No AA is not a cult or a religion. Many AA meetings have an overtly Christian Religious tone. This frightened me away. Being an atheist myself (I won’t get into my attempts to pray-the-gay-away as a youngster) I personally had a lot of anger and resentment towards any religious dogma during my active addiction and during early sobriety. For me AA has offered a twofold solution . 1. The fellowship. AA is a mutual support group. 2. The 12 Steps. The Program.
AA has many distinctive words and phrases commonly used by it’s adherents. This can give us the air of being cultish, exclusive. I am going to outline a few which I have encountered, as well as their approximate definitions. I had challenges with much of this, especially during early sobriety. Please don’t be alarmed when you hear anything different sounding, although I attempt to moderate my own speech to take into account the newcomer…you will undoubtedly hear the following. Please don’t ever hesitate to ask us any questions you may have.
Open Meeting: The opposite of a closed meeting. This meeting format is open to alcoholics and their families and to anyone interested in solving a personal drinking problem or helping someone else to solve such a problem
Closed Meeting: This meeting type is limited to alcoholics and those who think or know they have a problem with drinking and “have a desire to stop drinking.”

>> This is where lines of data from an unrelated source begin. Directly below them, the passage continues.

Relaxed crystal structures

Au4Si (I-42m), relaxed in r2SCAN:
{"group": "I-42m", "cell": {"a": 5.71, "c": 5.531}, "sites": [["Au", "8i", 0.2045, 0.2045, 0.3378], ["Si", "2a", 0, 0, 0]]}

AuSiBi (P213), relaxed in r2SCAN:
{"group": "P2_13", "cell": {"a": 6.463}, "sites": [["Au", "4a", 0.9671, 0.9671, 0.9671], ["Si", "4a", 0.3804, 0.3804, 0.3804], ["Bi", "4a", 0.6228, 0.6228, 0.6228]]}

Au8PbSi (P-42m), relaxed in r2SCAN:
{"group": "P-42m", "cell": {"a": 6.034, "c": 5.571}, "sites": [["Si", "1a", 0, 0, 0], ["Pb", "1b", 0.5, 0.5, 0.5], ["Au", "4n", 0.1856, 0.1856, 0.3457], ["Au", "4n", 0.2829, 0.2829, 0.8736]]}

Au3TlSi (P4/nmm), relaxed in r2SCAN:
{"group": "P4/nmm", "origin": 2, "cell": {"a": 6.464, "c": 5.151}, "sites": [["Tl", "2a", 0.75, 0.25, 0], ["Au", "4e", 0, 0, 0.5], ["Au", "2c", 0.25, 0.25, 0.1472], ["Si", "2c", 0.25, 0.25, 0.69]]}

Au3TlSi (Pm-3m), relaxed in r2SCAN:
{"group": "Pm-3m", "cell": {"a": 4.847}, "sites": [["Tl", "1a", 0, 0, 0], ["Si", "1b", 0.5, 0.5, 0.5], ["Au", "3c", 0, 0.5, 0.5]]}

Au3PbSi (Amm2), relaxed in PBEsol:
{"group": "Amm2", "cell": {"a": 4.504, "b": 6.958, "c": 6.599}, "sites": [["Si", "2b", 0.5, 0, 0], ["Au", "2a", 0, 0, 0.1561], ["Au", "4e", 0.5, 0.2046, 0.3241], ["Pb", "2a", 0, 0, 0.6416]]}

PtAu3Si (Cm), relaxed in r2SCAN:
{"group": "Cm", "cell": {"a": 5.4, "b": 8.733, "c": 4.892, "beta": 129.71}, "sites": [["Si", "2a", 0, 0, 0], ["Pt", "2a", 0.5694, 0, 0.3868], ["Au", "2a", 0.2231, 0, 0.6503], ["Au", "4b", 0.7541, 0.2124, 0.1015]]}

Au3TlSi (Amm2), relaxed in r2SCAN:
{"group": "Amm2", "cell": {"a": 4.505, "b": 6.842, "c": 7.053}, "sites": [["Si", "2b", 0.5, 0, 0], ["Au", "2a", 0, 0, 0.142], ["Au", "4e", 0.5, 0.2084, 0.3164], ["Tl", "2a", 0, 0, 0.6109]]}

Program: The program is an optional part of the AA fellowship. The suggested program is a 12 step program of recovery. The AA fellowship is very frequently referred to as a ‘program’, mistakenly, by members. As these steps are merely a suggestion, they are entirely optional.
Fellowship: 1. friendly association, especially with people who share one’s interests. Mutual support.
Big Book: Alcoholics Anonymous is the actual book title. This book is NOT the bible (as I first thought). This book was written in 1939, making it very old fashioned and offensive to many of us. It is an interesting historical read, with much of value between the lines, but absolutely not essential to achieving sobriety.
Sponsor: Again this is stressed in more traditional AA circles. ‘an alcoholic who has made some progress in recovery shares that experience on a continuous, individual basis with another alcoholic who is attempting to attain or maintain sobriety through AA.’ Speaking from a personal perspective, I resisted getting a sponsor for a couple of years, currently I do have one and I couldn’t be happier. This individual helps to keep me grounded and frequently calls me on my BS. An excellent sounding board.
The Rooms: A personal favourite. This simply refers to the rooms where AA meetings are held. You are likely to encounter this one frequently.